What Judas did not recognize but Mary and Paul recognized is that the only way to be made new is through Christ, and that sharing Christ’s way of life leads to the resurrection, but only through the cross. Paul is not advocating that by “sharing his sufferings” we embrace suffering as a discipline. Rather, Christ in the cross shares our human death and breaks its power over us through his resurrection, which enables us to share his risen life. Whatever happens, we must not be parted from Christ but cling to him and made new through his death and resurrection. This enormous privilege and promise resonates today throughout the beautiful poetry of the passage from Isaiah.

The prophet proclaims that God is about to do a new thing and that Israel is to be on the lookout for God’s surprising action. Isaiah reminds the Israelites that God delivered them from Egypt long ago, but God is not finished. God continues to create, redeem, and restore. The new work of God recalls the old so that the tradition is not forgotten, but the new that God is going to do will go beyond what God has done in the past. This new thing which shatters the past and brings joy is the incarnation, death and resurrection of Christ. Mary understands the new thing that God is doing among God’s people. She does right to leave aside the old ways for now and serve the new. Judas continues to see the world in its older form.

Paul does not deny that God was present in the events of the past that sustained him through the years before he encountered Jesus. However, he says, “whatever gains I had, these I have come to regard as loss….because of the surpassing value of knowing Christ Jesus my Lord.” In Christ, we see the character of God.
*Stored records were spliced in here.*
Output of a DFT surrogate for real and hypothetical materials (not simulated directly).

We ran ML-r²SCAN+rVV10 with HSE06 band edges on an Al (111) coating on Sc2Si2O7 (111) (thortveitite structure) and found that its electron barrier is 1.6 eV.
We ran ML-r²SCAN+rVV10 with HSE06 band edges on R-3m TlBiTe2(0001) on R-3m CdCN2(01-12) and found that its valence offset (film less substrate) is 1.2 eV.
We ran ML-DFT (r2SCAN) on Ti3Ir/InAlAs2 (001) and found that its interface energy is 0.1 J/m².
When La2AuGa2 (#63) is calculated with ML-DFT (r2SCAN), the energy of formation is -0.8 eV per atom.
When tantalum bismuth silicon oxide glass (Ta0.49Bi0.44Si0.07O2.025) is calculated with ML-r²SCAN+rVV10 (remark: a learned potential made the glass), the density is 7.9 g/cm³.
We ran ML-HSEsol on Ba2VN3 (#63) and found that its estimated band gap is 1.8 eV.
When the Si0.75Ge0.125Sn0.125/Si1−xGex (x = 0.25) interface on a (001) Si substrate is calculated with ML-HSE06 + SOC (remark: this method failed a lab check), the electron barrier from the first layer into the second is 0.1 eV.
When TiAu2Pd3 (#123) is calculated with ML-DFT (r2SCAN), the energy of formation is -0.4 eV per atom.
We ran ML-DFT (r2SCAN) on Se-As-Sb glass (41 at.% As and 7 at.% Sb, balance Se) (remark: a learned potential made the glass) and found that its static dielectric constant is 13.
When Rb2UI4Cl2 (#12) is calculated with ML-r²SCAN+rVV10, the estimated band gap is 1.1 eV.
We ran ML-DFT (r2SCAN) on the (10-1) surface of MgPd3Pt7Rh (#11) and found that its surface energy is 1.8 J/m².
We ran ML-r²SCAN+rVV10 on HgCdTeS (#60) and found that its hole mass is 0.6 m_e.
When La8YSc2CoB2Ir5 (P3) is calculated with ML-DFT (r2SCAN), the shear modulus is 20 GPa.
When amorphous Ge19Si14As9Se40S18 is calculated with an ML model of a learned potential, the density is 3.5 g/cm³.
When Hf2Ti4Cd3O15 (P-1) (at 300 K) is calculated with ML-DFT (r2SCAN), the isotopically pure lattice thermal conductivity is 2.2 W/(m K).
We ran an ML model of a dielectric-dependent hybrid + SOC on the β-Al1.25In0.5Ga0.25O3/β-Al1.5In0.25Ga0.25O3 interface on a (010) β-Al0.75In0.25GaO3 substrate (remark: this method failed a lab check) and found that its hole barrier from the first layer into the second is 0.1 eV.
We ran ML-r²SCAN+rVV10 on the (111) surface of Tl2O3 (#2) and found that its ionization potential is 6.6 eV.
We ran ML-r²SCAN with HSE06 band edges on antisite N on the Cs sublattice (NCs) in CsHf6O11N (#15) (in the growth limit that most favours this defect) (remark: further charges may be stable) and found that its formation energy with Fermi level in mid gap is 3.8 eV.
We ran ML-r²SCAN+rVV10 with HSE06 band edges on TiAl(101) on Sr2TiO4(001) (K2NiF4 structure) and found that its electron barrier is -0.2 eV.
We ran ML-DFT (r2SCAN) on Ca2MgNbO5F (Pc) and found that its static permittivity is 18.
When the (100) surface of CaMoO4 (C2/m) is calculated with ML-r²SCAN+U+rVV10, the ionization potential is 7.9 eV.
We ran ML-DFT (r2SCAN) on CuInCr4Se8 (F-43m) and found that its estimated band gap is 0.3 eV.
We ran ML-hybrid DFT (HSE06) on EuFe2Ge2Te2O5 (#51) and found that its estimated band gap is 0.1 eV.
When the (102) surface of Li2InGaSe4 (#82) is calculated with ML-r²SCAN+rVV10, the surface energy is 0.6 J/m².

- Sr2SbTe2Se2 (P1): ML-r2SCAN+rVV10 magnetic moment per atom 0.000 μB/atom
- Hf2N3Sn4Ti3 (Pm): ML-r2SCAN+rVV10 magnetic moment per atom 0.000 μB/atom
- AlSc4Ti (Cmmm): ML-r2SCAN magnetic moment per atom 0.001 μB/atom
- Ba2MgO6Rh (C2/m): ML-r2SCAN magnetic moment per atom 0.000 μB/atom
- ZrTa2WMoO13 (Pm): ML-r2SCAN magnetic moment per atom 0.000 μB/atom
- ordered SnTe0.5Se0.25S0.25 (P-6m2): ML-PBEsol magnetic moment per atom 0.000 μB/atom
- SrSc2Ge2 (Cmmm): ML-r2SCAN magnetic moment per atom 0.001 μB/atom
- As2Sr5Te2 (Pmc21): ML-r2SCAN magnetic moment per atom 0.000 μB/atom
- Pb2RhSbO8 (C2/m): ML-r2SCAN magnetic moment per atom 0.000 μB/atom
- Ni2O3Zn (Cmc21): ML-HSE06+D3 magnetic moment per atom 0.000 μB/atom
- Ir2ReTa (P42/mmc): ML-r2SCAN magnetic moment per atom 0.000 μB/atom
- AgSiSr2 (Cmce): ML-r2SCAN magnetic moment per atom 0.002 μB/atom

We see God’s faithfulness and God’s new thing that go hand and hand. It is because God will never give up, never turn away, never abandon what God has made that the power of God to create and raise from the dead is always at work. Therefore, Paul reminds us that we have no real choice-we must trust in Christ to lead us to God. We must “press on toward the goal of the prize of the heavenly call of God in Christ Jesus.”

Jesus is the gift of God. Mary’s gift was both “costly” and extravagant. She was overcome with joy and thankfulness at the surpassing value of knowing Christ Jesus her Lord. Jesus offered his own costly and extravagant gift on a Friday afternoon. His gift of grace included both Mary and Judas, the faithful and unfaithful. He chose to give himself because God is not finished. The God who acted in the past to save Israel, to usher Paul into a previously unimagined relationship with God, and to send Jesus to demonstrate God’s love for us has more in store for us and the world. With this promise that God has the future and loves us, we can keep faith in the present and go confidently into God’s new future. In this way, we come to the surpassing worth of knowing Jesus Christ.